Conference is alarmed that many Councils have faced unprecedented reductions in Government grants since the 2010 Comprehensive Spending Review. Since then, the position has deteriorated for local government with many councils now forecasting that central Government support over the six year period 2011-2017 will see reductions in excess of £100m.

The December 2012 Autumn Statement reported that the Government believes that public sector expenditure reductions will need to continue until at least 2017/18 which is a further three years of funding reductions beyond the current comprehensive review period to March 2015.

Drastic cuts to Formula Grants, a major source of government funding to councils, worth almost £1.2bn this year. This is much worse than the £0.2bn outlined in the Spending Review 2010. Comparing 2012/13 Formula Grant with next year’s cash equivalent, reveals that the cut averages out at 8.4%.

The government’s 2010 Spending Review already meant that for every £100 in Formula Grant that was paid to councils in 2010/11 just £73.60 would be paid in 2013/14. The recent settlement announced by Eric Pickles now reduces that to just £68.60.

Local Government already faces a reduction of 28 per cent in Formula Grant by 2014/15. Spending Review 2010 cut Formula Grant – the main grant to local authorities – by £3bn; £1.6bn; £0.2bn and £1.3bn in the years 2011/12 to 2014/15.” It is estimated that Government funding to local government will have reduced by a further 40% by 2017/18.

In the Northern Region, the public sector provides significant employment with 1 in 3 people directly employed within it. The latest public sector employment figures from the Office of National Statistics (ONS) show that two years into the Coalition government (Quarter 2 2010 and Quarter 1 2012) the North East has already lost 27,000 public sector workers. This situation, in an area with an employment rate of over 9.1%, the highest in the country, means that families face increasing difficulties supporting themselves and there has been an increasing reliance on food banks to supply the basics that families need to survive.

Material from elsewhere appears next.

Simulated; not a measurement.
{"material": "Pnma Sn₂S₃(001) on P4₂/mnm SnO₂(110)", "family": "junctions of semiconductors and insulators", "design": {"substrate": "SnO2", "film": "Sn2S3", "fit": 1}, "method": "One abrupt interface between two stoichiometric slabs in vacuum, at 0 K, with the film strained to the substrate. Indices are on the axes of each space group's standard setting. Each crystal was relaxed beforehand in r²SCAN+rVV10 in VASP. The learned potential PET-MAD ranked its faces and endings, and with D3 chose the arrangement, and but for magnetic metals and some other magnets set the film's thinning and inner displacements and each slab's far face, which DFT holds as they are. r²SCAN+rVV10 in our DFT code (PAW, 480 eV, dipole correction) relaxed up to 6 Å on each side of the interface, and the same atoms of each slab alone, for up to three pairs of endings. The values are those of the pair with the highest work of separation less the cost of its two cuts, which is the potential's less what the bare slabs gain in DFT. Band edges are those of the unstrained bulk crystals in HSE06, plus any spin–orbit shift from r²SCAN in VASP, lined up by the atoms' potentials in each slab's middle, and followed to the interface along any field there.", "check_against_measurements": {"summary": "The valence offsets were compared with published measurements on 103 pairs, whatever face was measured, and the conduction offsets on 40, many of them derived from measured gaps. They were 0.91 and 0.93 eV off (root mean square). Half of the valence offsets were within 0.38 eV, but 19 missed by over 1 eV, and the worst by 3.9 eV. Sorted afterwards, those with a face that is said to be made neutral by a partly filled plane, or with a warning of a field, did no better than predicting no change, and those with a gap of over 6 eV were about 1.2 eV off. The work and the dipole are unchecked. About a fifth of the library was added after this comparison: most of its magnets, ordered alloys and semimetals, every crystal of over 24 atoms, and those with Pr, Nd or a noble gas.", "properties": {"valence offset": {"bar": "missed, with a mean error in a change of 0.92 eV, against a bar of 0.35 and 1.76 for predicting no change", "least_change_taken_as_resolved": "0.95 eV"}, "conduction offset": {"bar": "missed, with a mean error in a change of 0.70 eV, against a bar of 0.35 and 1.42 for predicting no change", "least_change_taken_as_resolved": "0.95 eV"}}}, "warnings": ["Nothing tests how far the two crystals would react in time, or whether this interface could be grown. Other faces, endings or oxygen contents can give very different values."], "caution": "Some of these results are doubtful; see the notes after them.", "substrate": {"formula": "SnO2", "space_group": "P4_2/mnm", "lattice_lengths_A": [4.752, 4.752, 3.205], "face": "(110)", "cells_in_the_ending": 1, "outer_planes_before_relaxing": "O, Sn₂O₂ at 1.3 Å, O at 2.6 Å", "on_the_relaxed_bare_face": "each element's outermost atom lies at a depth of 0.0 Å for O and 1.2 Å for Sn", "hse06_gap_eV": 2.85, "r2scan_rvv10_gap_without_spin_orbit_coupling_eV": 1.75, "spin_orbit_coupling_included": true, "bare_ionisation_energy_eV": 9.12, "bare_electron_affinity_eV": 6.26}, "film": {"formula": "Sn2S3", "space_group": "Pnma", "lattice_lengths_A": [8.954, 3.755, 14.103], "face": "(001)", "cells_in_the_ending": 1, "outer_planes_before_relaxing": "S, Sn at 0.6 Å, S at 1.5 Å, Sn at 2.3 Å", "on_the_relaxed_bare_face": "each element's outermost atom lies at a depth of 0.0 Å for S and 0.7 Å for Sn", "note": "The lattice lengths are the unstrained crystal's, and the bare levels the strained film's.", "hse06_gap_eV": 1.22, "r2scan_rvv10_gap_without_spin_orbit_coupling_eV": 0.81, "spin_orbit_coupling_included": true, "bare_ionisation_energy_eV": 5.58, "bare_electron_affinity_eV": 4.36}, "fit": "2 cells of Sn₂S₃(001) on 3 of SnO₂(110), with [010] along [1-11], in 64.6 Å² and 188 atoms; the film is strained by +0.6% and −4.5% in the plane and +2.5% along its normal", "values": {"valence_offset_eV": 2.71, "conduction_offset_eV": 1.08, "work_of_separation_J_per_m2": 0.47, "shortest_distance_across_A": 2.18, "interface_dipole_eV": -0.82, "alignment": "staggered (type II), with the lower conduction edge in SnO₂ and the higher valence edge in Sn₂S₃"}, "standard_errors": {"valence_offset_eV": 0.2, "conduction_offset_eV": 0.2, "interface_dipole_eV": 0.2}, "definitions": {"valence_offset_eV": "The film's valence edge less the substrate's.", "conduction_offset_eV": "The film's conduction edge less the substrate's.", "work_of_separation_J_per_m2": "The energy to part the interface into two relaxed slabs, with the film still strained.", "shortest_distance_across_A": "The shortest distance between an atom of the substrate and one of the film.", "interface_dipole_eV": "How far joining raises the film's levels against the substrate's, from where a common vacuum level puts them.", "standard_errors": "Rough allowances for tied endings, a field in a slab, charge in r²SCAN's bands or a semimetal's gap on the k-mesh. They aren't statistical, and leave out the method's own error."}, "search": ["the learned potential PET-MAD, with D3's dispersion, relaxed 32 placings, and has a work of separation of 0.46 J/m² for this one", "SnO₂ ends, before relaxing and in one cell of its face, in O, Sn₂O₂ at 1.3 Å, O at 2.6 Å", "Sn₂S₃ ends, before relaxing and in one cell of its face, in S, Sn at 0.6 Å, S at 1.5 Å, Sn at 2.3 Å"], "other_endings": [], "bonding": "shortest distance across 2.18 Å (Sn–O, the film's atom first); contacts within 1.17 times their covalent radii and 0.7 Å of both atoms' shortest: Sn–O 1.5 per nm² at 2.18 Å, S–Sn 1.5 per nm² at 2.76 Å", "structure": {"cell_A": [[3.205, 6.72, 0.0], [-6.41, 6.72, 0.0], [0.0, 0.0, 64.0]], "symbols": "O Sn Sn O O O O Sn Sn O O O O Sn Sn O O O O Sn Sn O O O O Sn Sn O O O O Sn Sn O O O O Sn Sn O O O O Sn Sn O O O O Sn Sn O O O O Sn Sn O O O O Sn Sn O O O O Sn Sn O O O O Sn Sn O O O O Sn Sn O O O O Sn Sn O O O O Sn Sn O O O O Sn Sn O O O O Sn Sn O O O S Sn S Sn S S Sn S Sn S S Sn S Sn S S Sn S Sn S S Sn S Sn S S Sn S Sn S S Sn S Sn S S Sn S Sn S S Sn S Sn S S Sn S Sn S S Sn S Sn S S Sn S Sn S S Sn S Sn S S Sn S Sn S S Sn S Sn S S Sn S Sn S", "substrate_atoms": 108, "positions_from_the_learned_potential_A": [[3.2, 6.72, 7.48], [-3.21, 10.08, 8.91], [-4.81, 6.72, 8.64], [-1.6, 8.83, 8.65], [-1.6, 11.32, 8.65], [-3.2, 13.44, 10.09], [-3.21, 10.08, 10.9], [-3.2, 6.72, 12.13], [-1.6, 10.08, 12.22], [-4.81, 5.4, 12.18], [-1.6, 8.03, 12.18], [-3.2, 10.08, 13.48], [-3.2, 6.72, 14.23], [-3.2, 10.08, 15.53], [-1.6, 6.72, 15.53], [-1.6, 8.77, 15.53], [-1.6, 11.39, 15.53], [-3.2, 6.72, 16.84], [-3.2, 10.08, 17.59], [-3.2, 6.72, 18.89], [-1.6, 10.08, 18.89], [-4.81, 5.41, 18.89], [-1.6, 8.03, 18.89], [-3.2, 10.08, 20.2], [-3.2, 6.72, 20.95], [-3.21, 10.08, 22.26], [-1.6, 6.72, 22.18], [-1.6, 8.78, 22.28], [-1.61, 11.39, 22.3], [-3.2, 6.74, 23.51], [-3.23, 10.04, 24.34], [-3.2, 6.73, 25.48], [-1.56, 10.09, 25.59], [-4.79, 5.47, 25.69], [-1.6, 7.99, 25.77], [-3.12, 10.14, 26.89], [-0.0, 6.72, 7.48], [-0.0, 3.36, 8.91], [1.6, 6.72, 8.64], [-4.81, 8.83, 8.65], [1.6, 4.6, 8.65], [0.0, 6.72, 10.09], [-0.0, 3.36, 10.9], [-3.2, 13.44, 12.13], [-4.81, 10.08, 12.22], [1.6, 5.4, 12.18], [-4.81, 8.03, 12.18], [-0.0, 3.36, 13.48], [0.0, 0.0, 14.23], [0.0, 3.36, 15.53], [-4.81, 6.72, 15.53], [-4.81, 8.77, 15.53], [1.6, 4.67, 15.53], [0.0, 0.0, 16.84], [0.0, 3.36, 17.59], [0.0, 0.0, 18.89], [-4.81, 10.08, 18.89], [1.6, 5.41, 18.89], [-4.81, 8.03, 18.89], [0.0, 3.36, 20.2], [0.0, 0.0, 20.95], [-0.0, 3.36, 22.28], [-4.82, 6.72, 22.22], [-4.81, 8.77, 22.26], [1.61, 4.68, 22.28], [0.0, 0.03, 23.6], [-0.02, 3.34, 24.33], [-0.0, 0.01, 25.66], [1.57, 3.37, 25.72], [1.59, 5.45, 25.71], [-4.78, 7.99, 25.86], [-0.02, 3.43, 26.92], [-3.21, 6.72, 7.48], [-0.0, 10.08, 8.91], [-1.6, 6.72, 8.64], [-1.6, 2.11, 8.65], [-1.6, 4.6, 8.65], [-3.2, 6.72, 10.09], [-0.0, 10.08, 10.9], [-0.0, 6.72, 12.13], [-1.6, 3.36, 12.22], [-1.6, 5.4, 12.18], [1.6, 8.03, 12.18], [-3.2, 3.36, 13.48], [-0.0, 6.72, 14.23], [-0.0, 10.08, 15.53], [1.6, 6.72, 15.53], [-1.6, 2.05, 15.53], [-1.6, 4.67, 15.53], [-0.0, 6.72, 16.84], [-0.0, 10.08, 17.59], [-0.0, 6.72, 18.89], [-1.6, 3.36, 18.89], [-1.6, 5.41, 18.89], [1.6, 8.03, 18.89], [-0.0, 10.08, 20.2], [-0.0, 6.72, 20.95], [-3.2, 3.36, 22.25], [1.61, 6.72, 22.23], [-1.6, 2.04, 22.24], [-1.6, 4.68, 22.25], [-0.01, 6.73, 23.53], [-3.15, 3.35, 24.3], [-0.0, 6.71, 25.51], [-1.62, 3.36, 25.79], [-1.62, 5.49, 25.8], [1.57, 7.97, 25.85], [-0.07, 10.12, 26.92], [-2.55, 4.39, 56.52], [-0.22, 5.34, 55.81], [-4.34, 7.2, 54.99], [-3.64, 4.86, 54.3], [2.02, 6.55, 53.4], [-1.37, 5.9, 53.51], [-5.34, 7.6, 52.65], [-4.64, 5.26, 51.93], [0.86, 7.09, 51.02], [0.03, 1.33, 50.39], [-2.36, 6.37, 49.26], [-4.74, 5.41, 48.62], [0.95, 6.98, 47.73], [-1.35, 5.94, 46.99], [-5.33, 7.59, 46.22], [-3.58, 4.89, 46.2], [2.06, 6.54, 45.42], [-0.24, 5.5, 44.68], [-4.17, 7.07, 43.79], [-3.34, 12.83, 43.15], [-2.55, 4.43, 42.02], [-0.17, 5.39, 41.39], [-4.26, 7.18, 40.51], [-3.57, 4.86, 39.76], [2.03, 6.56, 38.99], [-1.34, 5.92, 38.97], [-5.36, 7.61, 38.2], [-4.66, 5.29, 37.44], [0.86, 7.09, 36.57], [0.03, 1.33, 35.93], [-2.36, 6.37, 34.8], [-4.74, 5.41, 34.17], [0.95, 6.96, 33.31], [-1.32, 5.93, 32.55], [-5.35, 7.5, 31.82], [-3.55, 4.85, 31.81], [2.01, 6.51, 30.94], [-0.26, 5.47, 30.24], [-4.08, 6.96, 29.59], [-3.22, 12.86, 28.61], [-0.95, 7.75, 56.52], [-1.82, 1.98, 55.81], [-2.74, 10.56, 54.99], [-2.04, 8.22, 54.3], [0.42, 3.19, 53.4], [0.23, 9.26, 53.51], [-3.74, 10.96, 52.65], [-3.04, 8.62, 51.93], [-0.75, 3.73, 51.02], [1.64, 4.69, 50.39], [-0.76, 9.73, 49.26], [-3.14, 8.77, 48.62], [-0.65, 3.62, 47.73], [0.25, 9.3, 46.99], [-3.73, 10.95, 46.22], [-1.98, 8.25, 46.2], [0.46, 3.18, 45.42], [-1.85, 2.14, 44.68], [-2.57, 10.43, 43.79], [-4.94, 9.47, 43.15], [-0.95, 7.79, 42.02], [-1.77, 2.03, 41.39], [-2.66, 10.54, 40.51], [-1.96, 8.22, 39.76], [0.43, 3.2, 38.99], [0.26, 9.28, 38.97], [-3.76, 10.97, 38.2], [-3.06, 8.65, 37.44], [-0.75, 3.73, 36.57], [1.64, 4.69, 35.93], [-0.76, 9.73, 34.8], [-3.14, 8.77, 34.17], [-0.64, 3.59, 33.34], [0.28, 9.26, 32.53], [-3.71, 11.01, 31.8], [-1.99, 8.23, 31.78], [0.51, 3.18, 31.1], [-1.83, 2.13, 30.26], [-2.49, 10.33, 28.94], [-4.85, 9.3, 28.98]], "relaxed_positions_A": [[3.2, 6.72, 7.48], [-3.21, 10.08, 8.91], [-4.81, 6.72, 8.64], [-1.6, 8.83, 8.65], [-1.6, 11.32, 8.65], [-3.2, 13.44, 10.09], [-3.21, 10.08, 10.9], [-3.2, 6.72, 12.13], [-1.6, 10.08, 12.22], [-4.81, 5.4, 12.18], [-1.6, 8.03, 12.18], [-3.2, 10.08, 13.48], [-3.2, 6.72, 14.23], [-3.2, 10.08, 15.53], [-1.6, 6.72, 15.53], [-1.6, 8.77, 15.53], [-1.6, 11.39, 15.53], [-3.2, 6.72, 16.84], [-3.2, 10.08, 17.59], [-3.2, 6.72, 18.89], [-1.6, 10.08, 18.89], [-4.81, 5.41, 18.89], [-1.6, 8.03, 18.89], [-3.2, 10.08, 20.2], [-3.2, 6.72, 20.95], [-3.21, 10.07, 22.27], [-1.6, 6.72, 22.19], [-1.6, 8.77, 22.24], [-1.61, 11.39, 22.28], [-3.19, 6.74, 23.52], [-3.22, 10.02, 24.32], [-3.2, 6.71, 25.5], [-1.56, 10.07, 25.59], [-4.78, 5.44, 25.63], [-1.6, 7.97, 25.75], [-3.12, 10.12, 26.86], [-0.0, 6.72, 7.48], [-0.0, 3.36, 8.91], [1.6, 6.72, 8.64], [-4.81, 8.83, 8.65], [1.6, 4.6, 8.65], [0.0, 6.72, 10.09], [-0.0, 3.36, 10.9], [-3.2, 13.44, 12.13], [-4.81, 10.08, 12.22], [1.6, 5.4, 12.18], [-4.81, 8.03, 12.18], [0.0, 3.36, 13.48], [0.0, 0.0, 14.23], [0.0, 3.36, 15.53], [-4.81, 6.72, 15.53], [-4.81, 8.77, 15.53], [1.6, 4.67, 15.53], [0.0, 0.0, 16.84], [0.0, 3.36, 17.59], [0.0, 0.0, 18.89], [-4.81, 10.08, 18.89], [1.6, 5.41, 18.89], [-4.81, 8.03, 18.89], [0.0, 3.36, 20.2], [0.0, 0.0, 20.95], [-0.0, 3.35, 22.28], [-4.83, 6.72, 22.25], [-4.81, 8.76, 22.23], [1.61, 4.67, 22.26], [-0.0, 0.03, 23.63], [-0.02, 3.32, 24.32], [-0.01, -0.03, 25.74], [1.57, 3.34, 25.71], [1.58, 5.42, 25.67], [-4.77, 7.97, 25.83], [-0.02, 3.4, 26.91], [-3.21, 6.72, 7.48], [-0.0, 10.08, 8.91], [-1.6, 6.72, 8.64], [-1.6, 2.11, 8.65], [-1.6, 4.6, 8.65], [-3.2, 6.72, 10.09], [-0.0, 10.08, 10.9], [-0.0, 6.72, 12.13], [-1.6, 3.36, 12.22], [-1.6, 5.4, 12.18], [1.6, 8.03, 12.18], [-3.2, 3.36, 13.48], [0.0, 6.72, 14.23], [0.0, 10.08, 15.53], [1.6, 6.72, 15.53], [-1.6, 2.05, 15.53], [-1.6, 4.67, 15.53], [0.0, 6.72, 16.84], [0.0, 10.08, 17.59], [0.0, 6.72, 18.89], [-1.6, 3.36, 18.89], [-1.6, 5.41, 18.89], [1.6, 8.03, 18.89], [0.0, 10.08, 20.2], [0.0, 6.72, 20.95], [-3.2, 3.36, 22.25], [1.62, 6.72, 22.25], [-1.6, 2.04, 22.22], [-1.6, 4.68, 22.24], [-0.02, 6.73, 23.52], [-3.16, 3.32, 24.28], [-0.01, 6.69, 25.51], [-1.63, 3.34, 25.78], [-1.62, 5.46, 25.75], [1.56, 7.95, 25.81], [-0.07, 10.11, 26.91], [-2.53, 4.42, 56.54], [-0.2, 5.37, 55.82], [-4.32, 7.24, 55.0], [-3.62, 4.89, 54.32], [2.03, 6.58, 53.41], [-1.35, 5.93, 53.53], [-5.33, 7.63, 52.66], [-4.62, 5.29, 51.95], [0.87, 7.12, 51.04], [0.05, 1.36, 50.4], [-2.35, 6.4, 49.27], [-4.73, 5.44, 48.64], [0.97, 7.01, 47.74], [-1.34, 5.98, 47.0], [-5.31, 7.62, 46.23], [-3.56, 4.92, 46.21], [2.08, 6.57, 45.44], [-0.23, 5.53, 44.69], [-4.15, 7.1, 43.81], [-3.32, 12.86, 43.17], [-2.53, 4.47, 42.03], [-0.15, 5.42, 41.41], [-4.25, 7.21, 40.53], [-3.55, 4.89, 39.77], [2.04, 6.59, 39.0], [-1.32, 5.95, 38.99], [-5.35, 7.65, 38.21], [-4.65, 5.32, 37.46], [0.87, 7.12, 36.58], [0.05, 1.36, 35.95], [-2.35, 6.4, 34.81], [-4.73, 5.44, 34.18], [0.96, 6.98, 33.29], [-1.33, 5.97, 32.54], [-5.35, 7.51, 31.73], [-3.54, 4.9, 31.78], [1.97, 6.56, 30.95], [-0.27, 5.52, 30.21], [-4.08, 7.01, 29.49], [-3.22, 12.93, 28.46], [-0.93, 7.78, 56.54], [-1.8, 2.01, 55.82], [-2.72, 10.6, 55.0], [-2.02, 8.25, 54.32], [0.43, 3.22, 53.41], [0.25, 9.29, 53.53], [-3.72, 10.99, 52.66], [-3.02, 8.65, 51.95], [-0.73, 3.76, 51.04], [1.65, 4.72, 50.4], [-0.74, 9.76, 49.27], [-3.12, 8.8, 48.64], [-0.63, 3.65, 47.74], [0.26, 9.34, 47.0], [-3.71, 10.98, 46.23], [-1.96, 8.28, 46.21], [0.48, 3.21, 45.44], [-1.83, 2.17, 44.69], [-2.55, 10.46, 43.81], [-4.93, 9.5, 43.17], [-0.93, 7.83, 42.03], [-1.76, 2.06, 41.41], [-2.64, 10.57, 40.53], [-1.95, 8.25, 39.77], [0.44, 3.23, 39.0], [0.28, 9.31, 38.99], [-3.74, 11.01, 38.21], [-3.04, 8.68, 37.46], [-0.73, 3.76, 36.58], [1.65, 4.72, 35.95], [-0.74, 9.76, 34.81], [-3.12, 8.8, 34.18], [-0.62, 3.61, 33.31], [0.27, 9.31, 32.54], [-3.69, 11.05, 31.7], [-1.99, 8.28, 31.76], [0.49, 3.21, 31.05], [-1.84, 2.17, 30.24], [-2.49, 10.39, 28.93], [-4.84, 9.36, 28.92]], "largest_force_eV_per_A": 0.031}, "notes_on_the_results": {"warnings": ["In r²SCAN's narrower gaps the two crystals' bands overlap, so charge that passes between them may make the offsets too small."]}, "run_times": ["structure search with the learned potential PET-MAD and D3 (188 atoms): 611 s on 16 vCPUs (AMD EPYC).", "r²SCAN+rVV10 potentials and edges of a bulk crystal in our DFT code, 2 runs (6 to 20 atoms): 6 to 20 s each on 16 vCPUs (AMD EPYC, Intel Xeon).", "HSE06 band edges of a bulk crystal in our DFT code (6 atoms): 5 s on 16 vCPUs (AMD EPYC).", "HSE06 band edges of a bulk crystal in our DFT code (20 atoms): 7 s on 60 vCPUs (AMD EPYC).", "r²SCAN+rVV10 relaxation of a slab in our DFT code, 3 runs (80 to 188 atoms): 49 to 326 s each on 16 vCPUs (AMD EPYC).", "r²SCAN+rVV10 single point of a slab in our DFT code (188 atoms): 151 s on 60 vCPUs (AMD EPYC).", "r²SCAN+rVV10 single point of a slab in our DFT code, 2 runs (80 to 108 atoms): 79 to 151 s each on 16 vCPUs (AMD EPYC, Intel Xeon)."]}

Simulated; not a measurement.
{"formula": "ScNi4Sb", "space_group": "F-43m", "property": "orbital make-up of the electronic states", "method": {"name": "r²SCAN, with Löwdin's projections of the states", "program": "our DFT code", "known_error": "In our tests on 61 crystals, our DFT code and VASP agreed within 0.05 eV on a centre and 1 point on a share nine times in ten, but another choice of orbitals often changes a share by 10 to 60% of itself, and typically moves a centre by 0.1 eV, or by 0.3 for an early metal's d and 0.7 for a metal's p."}, "notes": ["Our DFT code projects the states on free atoms' orbitals, made orthogonal by Löwdin's method, and our own script averages over energy, so counts and shares are approximate.", "A shell's centre is the mean energy of the middle 80% of its filled states, over all its element's atoms, and its marks are the means around their 10% and 90% points. Its count includes its share of the bonds, so a formally empty shell has one too.", "Energies are from the Fermi level, and states are counted down to −12 eV, or −17 for Sc 3d, Sb 5s and Sb 5p. A shell may have gaps between its marks, so its centre is a mean and needn't be a level. Weight in a distant band can pull a mark far out, and the centre too.", "Densities of states are of both spins, and are converged to about 5%, except beside narrow peaks and in dips. Those at the Fermi level are averaged over about 0.1 eV, so beside a steep edge they take in its tail.", "The rest of the states lies in shells that aren't named, such as most elements' outer s, or in no orbital, as between the atoms. Most metals' empty p shells aren't projected on, so their neighbours' counts and shares take in part of that weight.", "The d shell of Sc is wide enough to take in part of the neighbours' states, so its weight in the filled states and at the Fermi level can be too high.", "These states are calculated without spin–orbit coupling, which would split Sb 5p."], "caution": "The crystal's structure or ground state is in some doubt; see the notes after the results.", "values": {"filled_shells": {"Sc 3d": {"electrons_per_atom": 2.0, "centre_eV": -2.76, "lower_mark_eV": -6.3, "upper_mark_eV": -0.7}, "Ni 3d": {"electrons_per_atom": 8.9, "centre_eV": -2.0, "lower_mark_eV": -3.7, "upper_mark_eV": -0.7}, "Sb 5s": {"electrons_per_atom": 1.6, "centre_eV": -10.67, "lower_mark_eV": -11.6, "upper_mark_eV": -4.1}, "Sb 5p": {"electrons_per_atom": 3.7, "centre_eV": -4.78, "lower_mark_eV": -6.9, "upper_mark_eV": -1.2}}, "states_at_the_fermi_level_per_eV_per_atom": 0.56, "mean_states_per_eV_per_atom_in_ranges_from_the_fermi_level": {"−1.5 to 0 eV": 1.68, "−0.3 to 0 eV": 0.75, "0 to 0.3 eV": 0.86, "0 to 1.5 eV": 0.5}, "shares_at_the_fermi_level_percent": {"Ni 3d": 80, "Sb 5p": 9, "Sc 3d": 5, "the rest": 6}, "states_at_the_fermi_level_per_eV_per_atom_of_its_element": {"Sc 3d": 0.18, "Ni 3d": 0.67, "Sb 5s": 0.004, "Sb 5p": 0.3}}, "structure": {"cell": {"a": 6.848}, "sites": [["Sc", "4a", 0, 0, 0], ["Ni", "16e", 0.6254, 0.6254, 0.6254], ["Sb", "4c", 0.25, 0.25, 0.25]], "relaxed_in": "r²SCAN", "starting_structure": "a calculated one from the Alexandria database"}, "ground_state": {"method": "r²SCAN", "program": "our DFT code", "energy_above_hull_meV_per_atom": 152, "magnetic_order": "antiferromagnetic", "kind_of_order_is_decided_in_this_method": false}, "notes_on_the_results": {"notes": ["Within 1.5 eV of the Fermi level the density of states, per eV and atom and averaged over about 0.1 eV, is highest (2.93) at −1.20 eV. It stays above half of that from −1.43 to −0.68 eV. Within 1.5 eV of the Fermi level it is lowest (0.071) at +0.55 eV.", "The remaining notes are on the crystal's structure and ground state.", "The magnetic order is undecided, since the lowest states are too close to rank with confidence. DFT often gives a metal weak moments that the real one lacks, so this one's may not be real.", "In its magnetic order, a distortion strains the crystal by up to 0.3%, which is averaged out in the structure that is given."]}, "run_times": {"this_property": ["Our DFT code, r²SCAN single point with density of states (12 atoms, 9×9×9 k-mesh, 16×16×16 k-mesh for the density of states, spin-polarised): 3.1 min on 16 vCPUs (AMD EPYC)."]}}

And women in the North East have a higher than average dependency on public sector employment. Nationally 40% of working women are employed in the sector compared to only 11% of men. In the North East nearly half of women who are working are employed in the public sector (46%) and two in three of public sector jobs are done by women. Women in the North East are therefore going to be even harder hit than men by the cuts in the public sector in terms of jobs, pay freezes and pensions.

Conference, the Northern Region is concerned that cuts in funding to Local Government is also having a negative impact through the growing regional differences in the allocation of public funds. The way that public funds are being redistributed in England is adding to deprivation, widening social and regional disadvantage and creating social division.

Conference believes that these, and further, reductions in grants have not been or will be equitable, resulting in huge regional differences in the allocation of public funding.

Conference calls on the Local Government Service Group to

1)Campaign to change the funding formula to ensure equity in the grant allocation.

2)Develop a clear alternative strategy that demonstrates the need for investment in the public sector as a means to generate jobs and growth.